When the term child model comes into discussion regarding the fashion industry, Thylane Blandeau is the first name that comes to mind.
A child model that first rose to prominence, or rather, notoriety back in 2010 when an editorial of her was released as part of a Vogue Paris issue, Blondeau’s scandalous photoshoot fuelled debate about the sexualisation and exploitation of children, namely young girls in the industry.
Blandeau was only 10 in at the time of the publication in 2010, causing many insiders and outsiders of the industry to condemn ex- Vogue Paris editor-in-chief, Carine Roitfeld, for publishing the photographs.
Following the infamous spread, which was one of Roitfeld’s last, a summit was called in Britain where Fleur Dorrell of the Mothers’ Union described the images of Blandeau in heavy make-up and provocative poses “physically disturbing.” The fever eventually passed, and Blandeau has since grown up to be a happy, healthy, and normal (albeit with ridiculously photogenic looks) teenage girl who’s still modelling, but with more age appropriate jobs.
Taking a look at things in the industry closer to home, Australian reality T.V star, Noni Janur of the Bachelor is now under fire for exploiting young models for her swimwear line through unethical means.
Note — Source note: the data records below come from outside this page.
Estimates, from a fitted model

For each compound: ML-estimated melting temperature [K]; ML-estimated thermal conductivity κ [W/m·K]; ML-estimated average atomic volume [Å³]
Mn4Fe: 1400 10 12.3
dysprosium monoselenide: 2500 21 23
CsPt5: 1700 18 19.4
LiHoTl6Se5: 970 0.40 28
Ru3O4: 1600 16 10.4
ReI2: 930 2.0 32
AuI2: 610 1.1 35
H3KO2: 520 2.1 10.5
KYbAs3F19: 550 1.5 14.8
Ca4Nb2O9: 2300 3.4 12.8
C2/m LuBr3: 1200 1.5 33
WO: 2200 25 11.3
sulfur monoxide: 290 4.3 19.5
NaGaI4: 570 0.60 40
GdHf2: 2000 11 25
Rb3EuBr6: 920 0.9 40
cubic Si₃N₄ [Fd-3m, #227], titanium substitutional on silicon (Ti_Si), defect formation energy minimized over growth conditions by ML-r²SCAN with HSE06 band edges (remark: further charges may be stable) => formation energy (EF = Eg/2) 2.08 eV
cubic LaNiBi [F-43m, #216], bismuth on the lanthanum site (Bi_La), defect formation energy minimized over growth conditions by ML-r²SCAN with HSE06 band edges (remark: further charges may be stable) => formation energy (EF = Eg/2) 1.67 eV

Posted back in 2014 on Janur’s swimwear Instagram account, the photo in question that has people slamming Janur’s business ethics shows a then 15-year old girl clad in a bikini blowing smoke from her mouth.
Despite attempts of investigation by The Advertising Standards Bureau (ASB), Janur’s business remains safe as the swimwear line itself is based in Bali, not Australia. Niki Paterson, case manager at the ASB who oversaw many complaints, stated that, “because Instagram can be viewed globally, there is nothing on the page which appears to be targeting an Australian market”.
Regardless, the child model debate rises again with sexualisation and objectifying of young girls. Vanessa Friedman has once criticised the industry for the image that it delivers to audiences and young children, by saying that, “The medium [of sexualisation] is wrong for the message. Kids’ fashion should be – even more than adult fashion – a place of freedom for children to start playing with identity.”
Janur however has defended the photo, stating that the photoshoot had been approved with the model’s family and that it was taken in the “family home in Bali, with her parent’s consent. The smoke seen in the image was a tobacco-free and legal vapour.”
Melinda Lizewski, member of Collective Shout in Brisbane, also home to Janur, has expressed her outrage by saying whether or not “there is photoshopping involved with the smoke, the suggestion of smoking is there, so the message is pretty clear.”
The swimwear line continues to grow as Janur goes back and forth from Australia to Bali, where she resides for half the year.
Is it time to take more legal action for the protection of young child models?